It should be noted that May 9, 2016, an Indictment was filed in the Ohio County Circuit Court, Wheeling, West Virginia, charging the defendant in seven separate counts. On October 14, 2016, the defendant was found guilty of Murder in the Second Degree. In addition, he was found guilty on three counts of Wanton Endangerment. On December 21, 2017, in the Circuit Court of Ohio County, West Virginia, the Court ordered the defendant's motion for a new trial be granted. On January 16, 2019, the defendant entered a guilty plea to Attempted Murder in the First Degree and was sentenced as noted above.
(J.A. 109-10).

The evidence developed at Acoff's 2016 trial (which included surveillance video) showed that, as Coleman and Norman Banks left the American Legion bar in Wheeling, West Virginia, Acoff followed them out and began firing shots at them. When Coleman returned gunfire, Acoff retreated inside the bar. Coleman and Banks sprinted towards the alley, where Coleman was found later by police. Banks, who had also been shot, ran to the police station. State ex. re. Smith v. Sims, 814 S.E.2d 264, 267 (W.Va. 2018). Acoff testified at his trial that, although he fired shots at Coleman and Banks, he did so in self-defense. Id. Acoff was found guilty of the second-degree murder of Coleman, the malicious wounding of Banks, and several counts of wanton endangerment. Id. at 268.

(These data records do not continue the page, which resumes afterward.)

Triclinic Cd2Zn4Se4STe from first principles

Cd2Zn4Se4STe was derived from Mg2Zn4S5Te (P3; itself made from ZnS by substitution) by replacing 80% of the S by Se in an ordered pattern, then replacing Mg by Cd.

Structure relaxed by r2SCAN in our DFT code. Also run on that structure: the hybrid HSE06 (VASP). Relaxed separately: PBEsol (our DFT code).

Computing times, on virtual CPUs of a shared AMD EPYC server
Method | k-points | One run
r2SCAN (our DFT code) | 4×4×4 | 2.6 min on 1 CPU
PBEsol (our DFT code) | 4×4×4 | 2 min on 1 CPU
SCAN+rVV10 (VASP) | 4×4×4 | not given
r2SCAN+D3(BJ)-ATM (our DFT code) | 4×4×4 | 96 s on 1 CPU
HSE06 (VASP) | 2×2×2 | not given
DD-r2SCANH (VASP) | 2×2×2 | not given
One run is the wall time to compute the 12-atom cell from scratch, at fixed geometry with those k-points, plus any analysis of its bands, orbitals and charges, which differs between methods. One run of DD-r2SCANH (VASP) leaves out the run for its permittivity.

Spin-orbit coupling is left out of the properties listed below, though the crystal holds Te. The formation energy's elemental references include the S8 molecule.

The crystal is triclinic, P1 (No. 1), with a = 6.758 Å, b = 7.148 Å, c = 7.164 Å, α = 60.1°, β = 89.9°, γ = 89.8°. Its sites are Cd (0.996, 0.001, 0.009), (0.024, 0.678, 0.656); Se (0.603, 0.000, 0.003), (0.135, 0.326, 0.649), (0.633, 0.330, 0.333), (0.135, 0.648, 0.025); S (0.136, 0.025, 0.326); Zn (0.498, 0.316, 0.661), (0.001, 0.322, 0.333), (0.498, 0.660, 0.023), (0.482, 0.024, 0.317); Te (0.609, 0.670, 0.664).

Property | r2SCAN | HSE06 | PBEsol
Band gap (eV) | 1.63 | 2.14 | 1.05
Formation energy (eV/atom) | −0.780 | n/a | −0.602
Volume per atom (Å³) | 25.01 | n/a | 24.47
Mean static permittivity | 9.7 | n/a | n/a
Bulk modulus (GPa) | n/a | n/a | 59
Harmonic-mean electron mass (m_e) | 0.126 | n/a | 0.092

In r2SCAN the gap is direct.

At 0 K, r2SCAN finds no imaginary vibration at the zone centre.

In 2017, the trial court vacated Acoff's murder and malicious wounding convictions based upon new evidence, specifically Banks' subsequent testimony that another person shot him and Coleman after they ran into the alley. Id. at 268-69. Based on this evidence, the trial court found it "more likely than not" that Acoff did not "shoot" Coleman and Banks. Id. at 269. After the trial court vacated the murder and malicious wounding convictions and ordered a new trial, the County prosecuting attorney filed a writ of prohibition, seeking to prevent the trial court from enforcing its order. Id. The West Virginia Supreme Court denied the writ. Id. at 272.

In the instant case, based upon a total offense level of 22 and a criminal history category of V, Acoff's advisory Sentencing Guidelines range was 77 to 96 months' imprisonment. After hearing the positions of the parties, the district court imposed an upward variance sentence of 240 months, followed by six years of supervised release. The court elaborated on its rationale for the sentence, stating:

Here we have a young man who, over at least the last ten years or so, has been in jail a lot more than he's been out. He has shown an inability to follow the rules and regulations of society. When he has been - he's never successfully completed a term of supervision, and was on supervision when the instant offense was committed. It is his third felony conviction in this district. He's had aggravated robbery with a sawed-off shotgun, carrying a concealed weapon, and was convicted of murder. That was set aside and for some reason pled to attempted murder, yet the victim's still dead. I believe, based on all this, the criminal history is grossly understated. It's properly calculated, but it's grossly understated. And this community and the communities in Ohio need to be protected from Mr. Acoff.
(J.A. 82).

On appeal, Acoff argues that the district court relied on clearly erroneous facts during sentencing when "it suggested he had gotten away with a murder he did not commit." (Appellant's Br. (ECF No. 21) at i). Notably, Acoff does not dispute that the district court "made a detailed statement considering his criminal history and related factors" in fashioning his sentence. (Appellant's Reply Br. (ECF No. 31) at 1). Instead, Acoff's narrow issue on appeal is whether the district court "relied upon an erroneous fact in addition to the other factors it properly considered in deviating upwards." (Id.).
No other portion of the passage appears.